Pakistan’s overall cotton imports are seen climbing to at least 4m bales in the year that started on Aug 1, from 1.2m bales in the previous year due to an estimated 25 per cent drop in its own production
The Indian government’s purchases of cotton are set to plunge 89 per cent in the 2015/16 marketing year as local prices have jumped after crop failures forced neighbouring Pakistan to raise imports from the world’s biggest producer of the fibre.
The increase in shipments to Pakistan, Bangladesh and Vietnam will help India trim spending on cotton buys by nearly 140 billion Indian rupees ($2 billion) in the year that started on Oct 1, although the rise in volumes on the international market will cap recent gains in global prices.
“Prices have moved above the MSP (minimum support price) level in most states and farmers are selling to private players,” said BK Mishra, chairman and managing director of the state-run Cotton Corporation of India (CCI).
In a scheme to assist India’s cotton farmers, the CCI buys raw cotton fibre from them at INR 4,100 per 100 kilogramme, while in spot markets prices have risen to INR 4,300 to 4,800.
In the year to Sept 30, India spent INR 160 billion to buy 8.7 million bales at the MSP as top consumer China started slashing imports.
In the current marketing year, the government purchases were again expected to rise to last year’s level due to poor demand from China.
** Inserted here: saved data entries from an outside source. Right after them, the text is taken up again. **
H 5.276 3.04 16.791
H 3.175 5.031 16.771
C 3.402 6.101 16.772
C 7.862 8.291 16.824
H 3.783 9.571 16.856
H 4.978 0.055 16.963
H 1.036 3.489 16.981
O 10.378 3.855 17.036
P 11.472 4.88 17.129
H 0.572 10.973 17.111
C 1.117 11.908 17.26
O 5.61 2.579 17.613
O 0.787 4.322 17.591
H 5.399 5.913 17.622
C 4.392 9.986 17.642
H 10.889 2.429 17.727
P 7.189 2.651 17.673
Ru 6.597 9.925 17.716
C 4.897 11.331 17.715
H 9.365 12.027 17.693
O 11.464 1.641 17.946
H 7.386 5.059 17.883
H 1.666 6.619 17.876
H 11.644 7.113 17.934
H 10.001 6.488 18.006
C 2.742 6.742 17.988
H 2.922 7.819 17.992
C 8.853 9.997 17.971
H 10.706 10.975 18.099
C 11.049 6.238 18.216
C 7.591 8.069 18.183
H 3.373 1.382 18.279
C 9.656 11.194 18.335
O 7.807 1.518 18.372
C 7.61 4.187 18.501
H 8.694 4.158 18.629
H 6.987 7.285 18.615
C 1.771 0.006 18.714
C 4.821 9.338 18.833
H 1.91 2.155 18.858
C 8.22 9.144 18.901
H 2.22 11.182 18.939
C 5.59 11.51 18.93
C 2.556 1.283 18.999
H 4.625 8.314 19.106
H 6.284 0.368 19.234
H 2.943 5.047 19.314
C 3.163 6.117 19.312
H 0.718 11.991 19.378
H 4.234 6.232 19.506
C 5.551 10.272 19.641
H 5.852 4.514 19.722
C 11.246 5.91 19.696
C 9.541 11.62 19.789
C 6.902 4.236 19.861
H 0.249 5.666 19.874
H 10.301 0.488 19.961
H 10.676 5.011 19.956
H 8.192 9.286 19.97
H 8.502 11.844 20.035
H 2.636 6.574 20.153
H 6.89 3.231 20.298
H 11.381 7.964 20.31
C 3.119 1.301 20.413
H 7.659 6.179 20.403
H 9.767 7.294 20.405
H 9.912 10.845 20.467
H 3.773 0.441 20.58
H 3.706 2.204 20.593
C 10.821 7.065 20.594
C 7.571 5.182 20.849
H 8.597 4.842 21.022
H 6.591 7.995 20.958
C 5.99 10.084 21.059
H 2.319 1.263 21.158
H 6.983 10.52 21.201
H 4.935 8.241 21.503
C 5.948 8.646 21.553
H 5.32 10.693 21.678
H 5.802 5.621 22.023
C 11.033 6.763 22.07
C 6.825 5.265 22.172
H 0.038 6.565 22.283
H 10.464 5.881 22.374
H 6.766 4.282 22.645
H 6.279 8.58 22.59
H 10.717 7.598 22.698
H 7.316 5.946 22.87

But a sudden increase in demand from Pakistan and a decision by India’s top producing state Gujarat to buy from farmers at levels higher than the MSP boosted prices and reduced the need for state support.
The government will likely spend just INR20 billion for procurement of 1 million bales this year, Mishra said.
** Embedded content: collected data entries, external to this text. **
Relaxed structures from a DFT study of Al substituting for Cu at the metastable form of the Σ5 (310)[001] symmetric tilt grain boundary in θ-CuAl2

They can include metastable forms and reference structures, such as a clean host or a free molecule. Learned potentials proposed many of the starting structures, and made any amorphous part.

A periodic cell (Al113Cu55), relaxed in r2SCAN with the first 24 atoms held:
168
Lattice="9.5995 0 0 -2.3999 9.4891 0 0 0 26.8257" pbc="T T T"
Al 3.6 2.923 0.104
Al 8.4 2.923 0.104
Al -1.199 8.609 0.603
Al 3.6 8.609 0.603
Al 1.2 2.203 1.254
Al 6 2.203 1.254
Cu 0.021 4.552 1.333
Cu 2.38 4.552 1.333
Cu 4.82 4.552 1.333
Cu 7.179 4.552 1.333
Al 3.6 0.436 1.421
Al 8.4 0.436 1.421
Al 1.2 6.786 1.358
Al 6 6.786 1.358
Al 1.2 6.831 25.486
Al 6 6.831 25.486
Al 1.2 3.562 25.773
Al 6 3.562 25.773
Cu 0.025 1.041 26.032
Cu 2.376 1.041 26.032
Cu 4.824 1.041 26.032
Cu 7.175 1.041 26.032
Al -1.199 5.928 26.422
Al 3.6 5.928 26.422
Al 3.592 2.858 2.867
Al 8.394 2.858 2.867
Al -1.201 6.091 2.887
Al 3.598 6.091 2.888
Cu 0 8.308 2.971
Cu 2.399 8.304 2.973
Cu 4.8 8.307 2.967
Cu 7.2 8.306 2.973
Al 1.197 0.963 3.514
Al 5.995 0.961 3.513
Al 1.196 4.258 3.548
Al 5.996 4.261 3.547
Al 1.193 6.708 4.632
Al 5.996 6.709 4.631
Al 3.595 0.315 4.704
Al 8.397 0.315 4.701
Cu -0.01 2.581 5.044
Cu 2.393 2.581 5.047
Cu 4.788 2.585 5.041
Cu 7.193 2.581 5.041
Al -1.208 4.827 5.29
Al 3.592 4.827 5.291
Al -1.203 8.004 5.276
Al 3.599 7.999 5.27
Al 1.185 0.913 6.529
Al 5.985 0.911 6.506
Al 1.186 4.152 6.655
Al 5.988 4.15 6.652
Cu -0.013 6.375 6.896
Cu 2.387 6.382 6.899
Cu 4.789 6.377 6.896
Cu 7.187 6.377 6.901
Al 1.179 8.608 7.11
Al 5.995 8.605 7.105
Al 3.583 2.344 7.258
Al 8.392 2.343 7.253
Al 3.579 4.741 8.488
Al 8.372 4.738 8.49
Al -1.218 7.953 8.472
Al 3.588 7.954 8.465
Cu 2.382 0.687 8.743
Cu 4.775 0.68 8.715
Cu 7.203 0.68 8.693
Cu -0.022 0.674 8.751
Al 1.176 2.923 9.045
Al 5.976 2.929 9.039
Al 1.176 6.061 9.151
Al 5.98 6.077 9.158
Al 1.15 8.508 10.25
Al 5.99 8.5 10.336
Al 8.378 2.174 10.437
Al 3.574 2.152 10.45
Cu -0.039 4.423 10.744
Cu 4.768 4.408 10.746
Al 6.063 0.381 10.786
Cu 2.375 4.429 10.751
Cu 7.177 4.431 10.757
Al -1.23 6.75 10.842
Al 3.597 6.72 10.824
Al 1.174 0.333 10.917
Al 1.172 2.633 12.102
Al 5.961 2.611 12.101
Al 5.946 5.822 12.419
Al 1.144 5.768 12.456
Cu -0.012 8.431 12.601
Cu 4.739 8.468 12.605
Cu 7.115 8.473 12.626
Al 2.299 8.773 12.652
Al 3.572 3.64 12.982
Al 8.355 3.588 12.999
Al -1.261 6.595 13.532
Al 3.521 6.604 13.527
Al 8.339 0.906 14.035
Al 3.475 1.086 14.171
Al 1.118 7.278 14.711
Al 5.936 7.32 14.661
Al 1.117 2.732 14.798
Al 5.948 2.73 14.791
Cu -0.048 4.952 14.766
Cu 2.317 4.964 14.759
Cu 4.763 4.975 14.757
Cu 7.119 4.957 14.757
Al -1.259 9.076 14.846
Al 3.577 9.06 14.982
Al 3.537 3.434 16.325
Al 8.339 3.429 16.338
Al 3.559 6.624 16.309
Al -1.254 6.66 16.298
Cu -0.059 1.204 16.417
Cu 2.333 1.207 16.435
Cu 7.149 1.223 16.428
Cu 4.747 1.23 16.453
Al 5.948 8.539 16.939
Al 1.144 5.248 16.984
Al 5.953 5.254 16.979
Al 1.153 8.557 16.96
Al 1.154 2.8 18.077
Al 5.961 2.812 18.087
Al -1.256 9.187 18.151
Al 3.557 9.188 18.155
Cu -0.042 6.927 18.482
Cu 2.363 6.92 18.478
Cu 4.761 6.924 18.486
Cu 7.163 6.921 18.478
Al 3.556 1.495 18.73
Al 8.358 1.492 18.719
Al 3.57 4.674 18.733
Al 8.368 4.677 18.735
Al 1.177 8.58 19.973
Al 5.978 8.58 19.973
Al 1.166 5.34 20.084
Al 5.969 5.339 20.085
Cu -0.024 3.106 20.332
Cu 2.375 3.116 20.334
Cu 4.776 3.109 20.338
Cu 7.176 3.114 20.338
Al 1.185 0.876 20.562
Al 5.987 0.877 20.564
Al -1.223 7.154 20.7
Al 3.577 7.155 20.699
Al 3.582 1.519 21.898
Al 8.384 1.518 21.898
Al 3.592 4.745 21.918
Al 8.392 4.745 21.916
Cu -0.016 8.799 22.189
Cu 2.396 8.804 22.189
Cu 4.784 8.798 22.189
Cu 7.196 8.804 22.191
Al 1.193 6.554 22.473
Al 5.995 6.553 22.474
Al 1.189 3.392 22.583
Al 5.988 3.393 22.586
Al 1.198 0.959 23.765
Al 5.996 0.958 23.765
Al -1.2 7.307 23.879
Al 3.598 7.304 23.876
Al 3.602 2.717 24.248
Al 8.402 2.717 24.248
Cu -0.008 5.036 24.177
Cu 2.406 5.035 24.174
Cu 4.792 5.037 24.178
Cu 7.206 5.035 24.174
Al 1.194 9.153 24.347
Al 5.994 9.154 24.347

A periodic cell (Al113Cu55), relaxed in r2SCAN with the first 24 atoms held:
168
Lattice="9.5995 0 0 -2.3999 9.4891 0 0 0 26.8257" pbc="T T T"
Al 3.6 2.923 0.104
Al 8.4 2.923 0.104
Al -1.199 8.609 0.603
Al 3.6 8.609 0.603
Al 1.2 2.203 1.254
Al 6 2.203 1.254
Cu 0.021 4.552 1.333
Cu 2.38 4.552 1.333
Cu 4.82 4.552 1.333
Cu 7.179 4.552 1.333
Al 3.6 0.436 1.421
Al 8.4 0.436 1.421
Al 1.2 6.786 1.358
Al 6 6.786 1.358
Al 1.2 6.831 25.486
Al 6 6.831 25.486
Al 1.2 3.562 25.773
Al 6 3.562 25.773
Cu 0.025 1.041 26.032
Cu 2.376 1.041 26.032
Cu 4.824 1.041 26.032
Cu 7.175 1.041 26.032
Al -1.199 5.928 26.422
Al 3.6 5.928 26.422
Al 3.591 2.858 2.873
Al 8.389 2.858 2.872
Al -1.201 6.095 2.884
Al 3.599 6.094 2.886
Cu -0.003 8.316 2.969
Cu 2.398 8.31 2.968
Cu 4.798 8.314 2.966
Cu 7.197 8.309 2.974
Al 1.19 0.971 3.521
Al 5.99 0.97 3.518
Al 1.192 4.259 3.549
Al 5.992 4.257 3.549
Al 1.185 6.717 4.618
Al 5.991 6.715 4.622
Al 3.591 0.319 4.708
Al 8.392 0.322 4.706
Cu -0.018 2.59 5.053
Cu 2.387 2.585 5.057
Cu 4.783 2.585 5.054
Cu 7.187 2.586 5.057
Al -1.216 4.833 5.287
Al 3.588 4.83 5.289
Al -1.21 8.018 5.272
Al 3.594 8.02 5.262
Al 1.174 0.923 6.542
Al 5.979 0.92 6.539
Al 1.18 4.165 6.658
Al 5.984 4.161 6.662
Cu -0.024 6.39 6.882
Cu 2.38 6.4 6.869
Cu 4.789 6.402 6.876
Cu 7.181 6.393 6.89
Al 1.169 8.624 7.12
Al 5.982 8.63 7.119
Al 3.579 2.341 7.276
Al 8.375 2.354 7.276
Al 3.595 4.776 8.428
Al 3.577 7.987 8.422
Al 8.388 4.755 8.5
Al -1.229 7.957 8.479
Cu -0.043 0.679 8.757
Cu 2.377 0.685 8.762
Cu 4.766 0.681 8.756
Cu 7.175 0.701 8.762
Al 1.158 2.9 9.028
Al 5.958 2.938 9.054
Al 5.981 6.101 9.145
Al 1.16 6.153 9.106
Al 5.964 8.535 10.345
Al 1.167 8.527 10.36
Al 8.37 2.186 10.466
Al 3.598 2.043 10.562
Cu 4.753 4.446 10.737
Cu 7.184 4.451 10.747
Cu 0.008 4.454 10.778
Al 3.658 6.892 10.817
Al 1.155 0.307 10.897
Al 5.971 0.354 10.928
Al 2.407 4.456 10.865
Al -1.283 6.779 10.855
Al 5.976 2.667 12.087
Al 1.092 2.529 12.188
Al 1.06 6.131 12.333
Al 5.973 5.875 12.395
Cu -0.031 8.494 12.644
Cu 2.331 8.486 12.647
Cu 4.773 8.46 12.632
Cu 7.118 8.496 12.636
Al 8.347 3.629 12.997
Al 3.566 3.405 13.152
Al 3.529 6.527 13.459
Al -1.273 6.639 13.58
Al 8.353 0.931 14.011
Al 3.553 0.819 14.12
Al 1.165 7.295 14.709
Al 5.911 7.302 14.671
Al 1.141 2.732 14.847
Al 5.961 2.714 14.783
Cu 2.327 4.943 14.753
Cu -0.035 4.968 14.752
Cu 4.768 4.95 14.75
Cu 7.126 4.96 14.76
Al 3.568 9.048 14.854
Al -1.271 9.083 14.869
Al 3.562 3.404 16.321
Al 8.346 3.419 16.323
Al -1.242 6.646 16.31
Al 3.562 6.635 16.286
Cu -0.048 1.196 16.419
Cu 2.355 1.183 16.434
Cu 4.766 1.188 16.422
Cu 7.159 1.188 16.394
Al 5.963 8.526 16.944
Al 1.155 5.236 16.976
Al 5.954 5.239 16.976
Al 1.165 8.535 16.965
Al 1.169 2.787 18.069
Al 5.971 2.786 18.064
Al 3.569 9.172 18.143
Al -1.241 9.171 18.152
Cu -0.03 6.909 18.488
Cu 2.374 6.901 18.478
Cu 4.767 6.911 18.48
Cu 7.171 6.903 18.481
Al 3.571 1.476 18.717
Al 8.367 1.478 18.708
Al 3.579 4.66 18.721
Al 8.376 4.659 18.726
Al 1.186 8.565 19.975
Al 5.986 8.569 19.969
Al 1.177 5.323 20.083
Al 5.976 5.324 20.081
Cu -0.015 3.092 20.325
Cu 2.385 3.1 20.327
Cu 4.785 3.093 20.325
Cu 7.183 3.098 20.327
Al 1.193 0.863 20.561
Al 5.992 0.862 20.556
Al -1.217 7.144 20.701
Al 3.585 7.144 20.697
Al 3.591 1.509 21.894
Al 8.389 1.509 21.894
Al 3.597 4.732 21.912
Al 8.396 4.731 21.911
Cu -0.011 8.79 22.19
Cu 2.402 8.793 22.191
Cu 4.789 8.79 22.187
Cu 7.201 8.794 22.19
Al 1.198 6.544 22.47
Al 5.998 6.543 22.469
Al 1.193 3.386 22.578
Al 5.993 3.385 22.578
Al 1.199 0.953 23.764
Al 5.999 0.953 23.764
Al -1.2 7.3 23.879
Al 3.601 7.299 23.877
Al 3.601 2.713 24.246
Al 8.402 2.713 24.245
Cu -0.007 5.032 24.175
Cu 2.408 5.029 24.172
Cu 4.794 5.032 24.175
Cu 7.208 5.03 24.172
Al 1.197 9.153 24.347
Al 5.996 9.153 24.346

A periodic cell (Al113Cu55), relaxed in r2SCAN with the first 24 atoms held:
168
Lattice="9.5995 0 0 -2.3999 9.4891 0 0 0 26.8257" pbc="T T T"
Al 3.6 2.923 0.104
Al 8.4 2.923 0.104
Al -1.199 8.609 0.603
Al 3.6 8.609 0.603
Al 1.2 2.203 1.254
Al 6 2.203 1.254
Cu 0.021 4.552 1.333
Cu 2.38 4.552 1.333
Cu 4.82 4.552 1.333
Cu 7.179 4.552 1.333
Al 3.6 0.436 1.421
Al 8.4 0.436 1.421
Al 1.2 6.786 1.358
Al 6 6.786 1.358
Al 1.2 6.831 25.486
Al 6 6.831 25.486
Al 1.2 3.562 25.773
Al 6 3.562 25.773
Cu 0.025 1.041 26.032
Cu 2.376 1.041 26.032
Cu 4.824 1.041 26.032
Cu 7.175 1.041 26.032
Al -1.199 5.928 26.422
Al 3.6 5.928 26.422
Al 3.574 2.86 2.87
Al 8.371 2.861 2.871
Al -1.207 6.096 2.885
Al 3.592 6.098 2.883
Cu -0.018 8.32 2.967
Cu 2.381 8.308 2.975
Cu 4.781 8.32 2.969
Cu 7.181 8.306 2.975
Al 1.159 0.972 3.519
Al 5.959 0.974 3.52
Al 1.173 4.267 3.548
Al 5.973 4.268 3.549
Al 1.154 6.72 4.627
Al 5.952 6.72 4.632
Al 3.562 0.327 4.706
Al 8.361 0.326 4.706
Cu 2.349 2.588 5.047
Cu -0.056 2.6 5.051
Cu 4.745 2.603 5.052
Cu 7.148 2.59 5.052
Al 3.539 4.845 5.291
Al 8.334 4.842 5.292
Al -1.247 8.021 5.271
Al 3.553 8.024 5.273
Al 1.117 0.931 6.532
Al 5.919 0.932 6.535
Al 1.134 4.177 6.646
Al 5.934 4.172 6.662
Cu -0.079 6.397 6.889
Cu 2.321 6.411 6.885
Cu 4.721 6.402 6.899
Cu 7.119 6.409 6.895
Al 1.116 8.636 7.122
Al 5.91 8.641 7.122
Al 3.522 2.364 7.264
Al 8.322 2.365 7.269
Al -1.289 7.99 8.449
Al 3.49 4.774 8.481
Al 8.277 4.774 8.492
Al 3.507 7.995 8.459
Cu 2.311 0.706 8.742
Cu -0.104 0.7 8.753
Cu 4.701 0.711 8.753
Cu 7.106 0.718 8.757
Al 1.07 2.95 9.023
Al 5.878 2.975 9.066
Al 1.093 6.109 9.133
Al 5.893 6.133 9.148
Al 1.134 8.547 10.328
Al 5.901 8.573 10.334
Al 3.478 2.208 10.394
Al 8.254 2.223 10.417
Cu 2.249 4.43 10.717
Cu -0.152 4.476 10.746
Cu 4.642 4.516 10.764
Cu 7.062 4.477 10.788
Al -1.237 6.803 10.802
Al 3.419 6.8 10.808
Al 1.127 0.303 10.892
Al 5.895 0.423 10.932
Al 0.925 2.596 12.038
Al 5.755 2.735 12.135
Al 5.889 6.229 12.102
Al 1.141 5.885 12.373
Cu -0.032 8.425 12.606
Cu 2.313 8.484 12.607
Cu 7.132 8.469 12.629
Cu 4.769 8.577 12.621
Al 3.259 3.465 12.877
Al 8.234 3.575 13.012
Al -1.276 6.514 13.48
Al 3.557 6.663 13.507
Al 3.603 0.879 14.019
Al 8.452 0.896 14.042
Al 4.882 4.766 14.539
Al 5.985 7.3 14.638
Cu 0.039 4.928 14.717
Cu 2.439 4.936 14.743
Al 1.146 7.283 14.657
Al 6.206 2.538 14.766
Al 1.223 2.691 14.757
Al -1.201 9.026 14.844
Cu 7.197 4.918 14.863
Al 3.588 9.061 14.853
Al 8.473 3.384 16.35
Al -1.177 6.63 16.292
Al 3.633 6.636 16.288
Cu 0.048 1.169 16.405
Cu 2.436 1.152 16.384
Cu 4.838 1.196 16.394
Al 3.571 3.375 16.402
Cu 7.256 1.13 16.455
Al 1.247 8.508 16.929
Al 6.057 8.492 16.943
Al 1.233 5.221 16.958
Al 6.028 5.241 17.031
Al 1.236 2.766 18.066
Al 6.039 2.767 18.062
Al -1.148 9.162 18.141
Al 3.637 9.155 18.147
Cu 0.04 6.893 18.475
Cu 2.438 6.896 18.472
Cu 4.836 6.903 18.483
Cu 7.249 6.904 18.494
Al 3.637 1.457 18.707
Al 8.445 1.459 18.721
Al -1.158 4.65 18.732
Al 3.636 4.666 18.749
Al 1.236 8.554 19.968
Al 6.04 8.557 19.978
Al 1.236 5.316 20.084
Al 6.037 5.314 20.087
Cu 0.037 3.086 20.324
Cu 2.435 3.085 20.33
Cu 4.836 3.082 20.321
Cu 7.235 3.084 20.331
Al 1.236 0.851 20.554
Al 6.034 0.851 20.555
Al -1.164 7.136 20.702
Al 3.628 7.137 20.698
Al 3.635 1.501 21.893
Al 8.436 1.501 21.897
Al -1.174 4.725 21.912
Al 3.625 4.726 21.91
Cu 0.021 8.788 22.184
Cu 2.432 8.784 22.191
Cu 4.819 8.787 22.188
Cu 7.233 8.784 22.196
Al 1.219 6.536 22.468
Al 6.016 6.539 22.468
Al 1.219 3.382 22.579
Al 6.02 3.382 22.577
Al 1.213 0.95 23.763
Al 6.012 0.949 23.763
Al -1.179 7.293 23.874
Al 3.618 7.295 23.877
Al 3.608 2.71 24.245
Al 8.408 2.712 24.246
Cu 0.005 5.028 24.172
Cu 2.419 5.029 24.174
Cu 4.804 5.028 24.171
Cu 7.218 5.028 24.174
Al 1.213 9.152 24.346
Al 6.012 9.152 24.347

A periodic cell (Al113Cu55), relaxed in r2SCAN with the first 24 atoms held:
168
Lattice="9.5995 0 0 -2.3999 9.4891 0 0 0 26.8257" pbc="T T T"
Al 3.6 2.923 0.104
Al 8.4 2.923 0.104
Al -1.199 8.609 0.603
Al 3.6 8.609 0.603
Al 1.2 2.203 1.254
Al 6 2.203 1.254
Cu 0.021 4.552 1.333
Cu 2.38 4.552 1.333
Cu 4.82 4.552 1.333
Cu 7.179 4.552 1.333
Al 3.6 0.436 1.421
Al 8.4 0.436 1.421
Al 1.2 6.786 1.358
Al 6 6.786 1.358
Al 1.2 6.831 25.486
Al 6 6.831 25.486
Al 1.2 3.562 25.773
Al 6 3.562 25.773
Cu 0.025 1.041 26.032
Cu 2.376 1.041 26.032
Cu 4.824 1.041 26.032
Cu 7.175 1.041 26.032
Al -1.199 5.928 26.422
Al 3.6 5.928 26.422
Al 3.58 2.857 2.869
Al 8.379 2.858 2.87
Al -1.205 6.095 2.883
Al 3.595 6.094 2.884
Cu -0.012 8.315 2.967
Cu 2.388 8.307 2.972
Cu 4.787 8.315 2.967
Cu 7.187 8.306 2.973
Al 1.171 0.967 3.517
Al 5.971 0.968 3.518
Al 1.181 4.259 3.547
Al 5.979 4.259 3.548
Al 1.17 6.714 4.622
Al 5.967 6.713 4.625
Al 3.571 0.32 4.706
Al 8.371 0.319 4.707
Cu -0.041 2.589 5.049
Cu 2.363 2.581 5.047
Cu 4.759 2.589 5.048
Cu 7.162 2.581 5.051
Al 3.557 4.832 5.287
Al 8.354 4.831 5.283
Al -1.23 8.016 5.271
Al 3.57 8.019 5.272
Al 1.141 0.922 6.537
Al 5.94 0.922 6.542
Al 1.153 4.164 6.648
Al 5.952 4.159 6.657
Cu -0.053 6.385 6.879
Cu 2.346 6.4 6.88
Cu 4.746 6.392 6.888
Cu 7.143 6.391 6.883
Al 1.139 8.628 7.119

“We have bought 700,000 bales so far, but henceforth we are expecting a slowdown in purchases due to rising prices.”
Spot prices of ginned cotton in India have risen nearly 5 per cent in a month to INR 33,200 per candy of 356 kg.
“Demand is healthy for Indian cotton from Pakistan and other Asian countries,” said Dhiren Sheth, president of the Cotton Association of India, adding that prices could stabilise around the current level.
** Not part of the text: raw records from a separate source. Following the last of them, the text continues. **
Ru 3.469 1.341 10.442
Ru 8.347 2.727 10.439
Ru 3.458 4.08 10.44
Ru -1.398 5.424 10.441
Ru -1.395 8.129 10.441
Ru 3.453 9.476 10.442
Ru 3.465 6.777 10.46
Ru 4.962 0.012 12.166
Ru 0.073 1.354 12.2
Ru 4.952 2.721 12.204
Ru 0.084 4.061 12.163
Ru 5.05 5.363 12.182
Ru 0.124 6.779 12.239
Ru 5.048 8.196 12.183
Ru 2.455 5.449 12.57
Ru 2.454 8.117 12.576
Ru 2.35 0.032 12.669
Ru 7.231 4.043 12.668
Ru -2.529 6.782 12.69
Ru 7.185 1.314 12.805
Ru 2.305 2.767 12.805
C -0.873 5.378 13.337
C 3.852 6.781 13.251
C -0.872 8.184 13.337
C 4.069 1.347 13.354
C -0.801 2.73 13.357
C 3.732 4.084 13.384
C 3.733 9.48 13.386
C 5.116 6.779 13.811
C 0.134 0.072 13.884
C 5.009 4.005 13.886
C 1.275 6.783 13.906
C -1.974 5.41 14.144
C -1.973 8.153 14.144
C 2.974 1.345 14.164
C 7.858 2.733 14.166
C 6.357 0.784 14.558
C 1.485 3.302 14.561
H 0.518 0.13 14.904
H 5.393 3.948 14.907
H 5.403 6.777 14.867
C 1.618 6.822 15.107
H 2.8 1.308 15.237
H 7.681 2.77 15.238
H -2.172 5.389 15.218
H -2.17 8.172 15.218
C 6.017 0.532 15.711
C 1.15 3.557 15.715
H 2.042 6.841 16.091
H 5.636 0.276 16.678
H 0.782 3.819 16.686

A slab (C20H10Ru56), relaxed in rev-vdW-DF2 with the first 28 atoms held:
86
Lattice="9.7555 0 0 -4.8777 9.4871 0 0 0 25" pbc="T T F"
Ru 3.493 0 6
Ru 8.371 1.355 6
Ru 3.493 2.711 6
Ru -1.385 4.066 6
Ru 3.493 5.421 6
Ru -1.385 6.777 6
Ru 3.493 8.132 6
Ru 0.866 0 6.343
Ru 5.743 1.355 6.343
Ru 0.866 2.711 6.343
Ru 5.744 4.066 6.343
Ru 0.866 5.421 6.343
Ru 5.744 6.777 6.343
Ru 0.866 8.132 6.343
Ru 7.241 0 8.058
Ru 2.363 1.355 8.058
Ru 7.241 2.711 8.058
Ru 2.363 4.066 8.058
Ru -2.515 5.421 8.058
Ru 2.363 6.777 8.058
Ru -2.515 8.132 8.058
Ru 4.614 0 8.401
Ru -0.264 1.355 8.401
Ru 4.614 2.711 8.401
Ru -0.264 4.066 8.401
Ru 4.614 5.421 8.401
Ru -0.264 6.777 8.401
Ru 4.614 8.132 8.401
Ru 1.251 0.003 10.095
Ru 6.124 1.373 10.124
Ru 1.249 2.7 10.13
Ru 6.119 4.071 10.107
Ru 1.242 5.423 10.093
Ru 6.132 6.78 10.11
Ru 1.236 8.136 10.081
Ru 8.336 0.004 10.429
Ru 3.472 1.34 10.444
Ru 8.347 2.735 10.434
Ru 3.461 4.067 10.447
Ru -1.394 5.425 10.444
Ru -1.396 8.132 10.438
Ru 3.476 6.782 10.46
Ru 4.964 0.006 12.164
Ru 0.078 1.367 12.185
Ru 4.957 2.715 12.202
Ru 0.082 4.06 12.161
Ru 5.05 5.333 12.184
Ru 0.106 6.79 12.232
Ru 5.052 8.217 12.153
Ru 2.468 8.114 12.58
Ru 2.347 0.028 12.684
Ru 7.235 4.038 12.677
Ru 2.469 5.443 12.659
Ru -2.546 6.777 12.72
Ru 7.195 1.302 12.793
Ru 2.311 2.767 12.829
C 3.924 6.802 13.214
C -0.868 5.376 13.34
C -0.889 8.189 13.336
C 4.088 1.337 13.352
C -0.803 2.73 13.355
C 3.763 4.065 13.413
C 3.761 9.481 13.368
C 1.321 6.811 13.814
C 5.182 6.786 13.802
C 0.163 0.092 13.872
C 5.044 3.974 13.903
C 2.999 1.336 14.17
C 7.855 2.712 14.162
C -1.963 5.402 14.156
C -1.977 8.152 14.16
C 6.39 0.692 14.534
C 1.456 3.209 14.588
C 1.939 6.083 14.689
H 0.525 0.167 14.9
H 5.436 3.898 14.919
H 5.407 6.796 14.876
H 2.842 1.286 15.245
H 7.674 2.738 15.235
H -2.157 5.37 15.23
H -2.166 8.178 15.235
C 6.084 0.387 15.685
C 1.079 3.413 15.742
H 2.349 5.907 15.672
H 5.733 0.07 16.645
H 0.672 3.608 16.713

India has so far contracted 3.6 million bales for exports, including nearly 2 million bales to Pakistan, Sheth said.
Pakistan’s overall cotton imports are seen climbing to at least 4 million bales in the year that started on Aug 1, from 1.2 million bales in the previous year due to an estimated 25 per cent drop in its own production.
India’s cotton exports in the 2015/16 season are expected to rise 18 per cent to 6.8 million bales.
A drop in India’s production due to a pest attack and the first back-to-back drought in nearly three decades has also been supporting prices, said Pradeep Jain, a ginner based in Jalgaon in the western state of Maharashtra.
A government body has estimated a 4 per cent drop in India’s production in the current year. Traders are estimating a much steeper drop after floods hit cotton growing in the southern state of Tamil Nadu earlier this month.
The cotton imports are increasing in Pakistan due damage of own crop .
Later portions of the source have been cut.